Insurance Data Warehousing Platform
Insurance Data Warehousing Platform
Data Warehousing
Medallion Architecture implementation achieving 40% cloud compute cost reduction through legacy code optimization
- Type
- Data Warehousing
- Role
- Azure Data Engineer
- Service
- Data Engineering / Cloud Migration / Data Architecture
- Year
- 2023

Project Overview
Architected and implemented a comprehensive insurance data warehousing solution at Everest Re using Azure cloud technologies and Databricks. The project focused on modernizing legacy data infrastructure by implementing Medallion Architecture (Raw/Harmonize/Curate) to create a multi-layered, governed data structure.
The solution successfully consolidated all enterprise data into a single source of truth while achieving a remarkable 40% reduction in cloud compute costs through strategic optimization of legacy Spark code and improved distributed computing efficiency.
Key Features
- Medallion Architecture: Implemented three-layer architecture (Bronze/Silver/Gold) for progressive data refinement
- Data Lake Integration: Designed and built robust data ingestion pipelines using Azure Data Lake
- Cost Optimization: Achieved 40% compute cost reduction through code optimization and resource management
- Data Reconciliation: Created comprehensive reconciliation solutions across source systems, Data Lake, and end-user platforms
- Unified Catalog: Reduced data silos by cataloging datasets in Unity Catalog
- Error Handling: Implemented robust logging and alerting using try-catch patterns in Databricks
Technologies Used
- Azure Data Factory (ADF v2): Pipeline orchestration and data movement
- Azure Data Lake Storage: Scalable data lake implementation
- Azure Databricks: Data processing and transformation engine
- Azure Synapse Analytics: Enterprise data warehousing
- Azure Logic Apps: Workflow automation and integration
- Azure DevOps: CI/CD pipeline management and version control
- Delta Lake: Reliable data storage with ACID properties
- Unity Catalog: Data governance and cataloging
Technical Implementation
The solution followed a layered approach where raw data from various source systems was ingested into the Bronze layer, cleansed and harmonized in the Silver layer, and finally curated for business consumption in the Gold layer.

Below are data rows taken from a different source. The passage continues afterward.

compound	symmetry	system	functional	remark	result
copper (Cu)	No. 225	dilute Co impurity	ML-DFT (r2SCAN)	-	heat of solution ΔH_sol from the pure element 0.53 eV
La2MoO6	P-1	O vacancy, in the growth that favours it most	ML-r2SCAN with HSE06 band edges	further charges may be stable	defect formation energy at mid-gap -0.97 eV
SnH9C2I3N4	C2/c	-	ML-DFT (r2SCAN)	-	high-frequency dielectric constant 4.06
IrNiZr₂	No. 11	Ir diffusion via vacancies, path: the easiest	ML-r2SCAN on a learned potential's paths	-	migration energy 2.03 eV
thallium metaborate (TlBO₂)	No. 167	-	ML-DFT (r2SCAN)	-	modulus of rigidity 8.9 GPa
Sc₂BaSe₄	No. 59	v_Sc[0], scandium-rich environment	ML-r2SCAN+rVV10	-	defect formation enthalpy ΔHf 7.71 eV
Ru23B6	Fm-3m	neutral Ru vacancy, Ru-rich	ML-DFT (r2SCAN)	-	defect formation enthalpy ΔHf 1.14 eV
Nb₁₃N₁₆	No. 223	-	ML-DFT (r2SCAN)	-	bulk modulus B 303 GPa
ZrO₁.₄₅N₀.₃₆ on top of GaAs	-	-	ML-r2SCAN with hybrid band edges	a learned potential made the glass; this method failed a lab check	conduction band offset (Zr₁O₁.₄₅N₀.₃₆ relative to GaAs) 1.06 eV
Mn₃SrO₄	No. 121	-	ML-r2SCAN+U	-	effective mass of a hole (m*h) 3.18 m_e
MgB₂C₂	No. 57	-	ML-DFT (r2SCAN)	-	bulk modulus B 158 GPa
Ca(111)/Y₂O₃(110) (bixbyite type) stack	-	-	ML-r2SCAN+rVV10 with HSE06 band edges	-	electron Schottky barrier 1.09 eV
In0.1875Al0.6875Ga0.125N/Al0.3125Ga0.6875N on GaN(10−10)	-	-	ML-HSE06 + SOC	this method failed a lab check	conduction band step from In₀.₁₈₇₅Al₀.₆₈₇₅Ga₀.₁₂₅N to Al₀.₃₁₂₅Ga₀.₆₈₇₅N 0.13 eV
W₂TiMnO₈	No. 7	-	ML-r2SCAN+U	-	electron band mass 3.6 m_e
two-layer RhTe	-	-	ML-r2SCAN+rVV10	this method failed a lab check	energy per unit area required to separate the layers 0.690 J/m²
ThMg₆O₈	No. 129	-	ML-r2SCAN+U, with HSE06's ε∞	-	static εr 16.4
film of P6₃mc AlN(101̄0) on R3̄ CaSnO₃(101̄4)	-	-	ML-r2SCAN+rVV10	this method failed a lab check	work per unit area to separate the interface into two free surfaces 2.38 J/m²
Na3Mg2H7	I4/mmm	-	ML-DFT (r2SCAN)	-	effective mass of a hole (m*h) 1.22 m_e
ErPt2 on SiGe(001)	-	-	ML-r2SCAN with HSE06 band edges	this method failed a lab check; 4f levels left out	electron Schottky barrier 0.59 eV
PtTe₂/WSSe monolayer (S side down) junction	-	-	ML-r2SCAN+rVV10 with HSE06 band edges	this method failed a lab check	electron Schottky barrier 0.44 eV
PdRb₂As₂(010) surface	No. 63	-	ML-DFT (r2SCAN)	-	valence band maximum below the vacuum level 1.92 eV
CdTe(001) with a Mg₂La overlayer	-	-	ML-r2SCAN with HSE06 band edges	this method failed a lab check	electron Schottky barrier -0.08 eV
MgTe/HgₓMg₁₋ₓTe (x = 0.5625) grown on CdTe(001)	-	-	ML-HSE06 + SOC	this method failed a lab check	conduction band step from MgTe to Hg₀.₅₆₂₅Mg₀.₄₃₇₅Te -1.30 eV
PtSrSi₂O₆	No. 15	-	ML-PBEsol+U	-	static εr 7.5
SrIr2Si	Pnma	-	ML-DFT (r2SCAN)	-	enthalpy of formation -0.66 eV/atom
Li₁₁NaP₄	No. 156	-	ML-r2SCAN+rVV10	-	modulus of rigidity 34.7 GPa
In₂Te₂Se(130) surface	No. 44	-	ML-r2SCAN+rVV10	-	surface energy γ 0.48 J/m²
Ge(110) with a Hf₂Si overlayer	-	-	ML-DFT (r2SCAN)	-	interface energy per unit area 0.83 J/m²
U2MgW3Ge4	P-4m2	-	ML-DFT (r2SCAN)	-	enthalpy of formation -0.14 eV/atom
Ir₆BaSi₄	No. 187	-	ML-DFT (r2SCAN)	-	plasma energy ħω_p 3.19 eV
ScIn₃O₆(011̄) surface	No. 2	-	ML-r2SCAN+rVV10	-	surface energy γ 1.23 J/m²
P6₃/mmc Sr(101̄1)/Pmn2₁ Cu₃PSe₄(010) stack	-	-	ML-r2SCAN+rVV10 with HSE06 band edges	this method failed a lab check	electron Schottky barrier 0.40 eV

Data ingestion pipelines were orchestrated through Azure Data Factory, with Databricks notebooks handling complex transformations using PySpark and Spark SQL. The implementation included automated data quality checks and reconciliation processes to ensure data integrity throughout the pipeline.
Challenges & Solutions
- Legacy Code Optimization: Refactored inefficient Spark jobs, resulting in 40% cost reduction while maintaining data quality
- Data Consistency: Built reconciliation frameworks that validated data across source systems, Data Lake, and downstream applications
- Performance Issues: Optimized job concurrency and improved distributed compute usage
- Data Silos: Cataloged all datasets in Unity Catalog to create a unified, discoverable data layer
- Production Support: Provided comprehensive support for migration projects and resolved post-deployment issues
Architecture Decisions
Implemented Medallion Architecture to provide:
- Scalability: Independent scaling of storage and compute resources
- Data Quality: Progressive refinement through layered approach
- Governance: Clear data lineage and ownership
- Flexibility: Ability to reprocess data at any layer without affecting downstream consumers
Business Impact
The insurance data warehousing platform delivered significant value:
- 40% reduction in cloud infrastructure costs
- Improved data quality and consistency across the organization
- Faster time-to-insight for business analysts
- Enhanced regulatory compliance through better data governance
- Foundation for advanced analytics and predictive modeling
My Role
As Azure Data Engineer, I led the technical architecture design, implemented the Medallion framework, optimized legacy code for performance, and collaborated with Business Analysts and Solution Architects to translate business requirements into technical solutions. I also authored technical design documents and provided production support throughout the migration.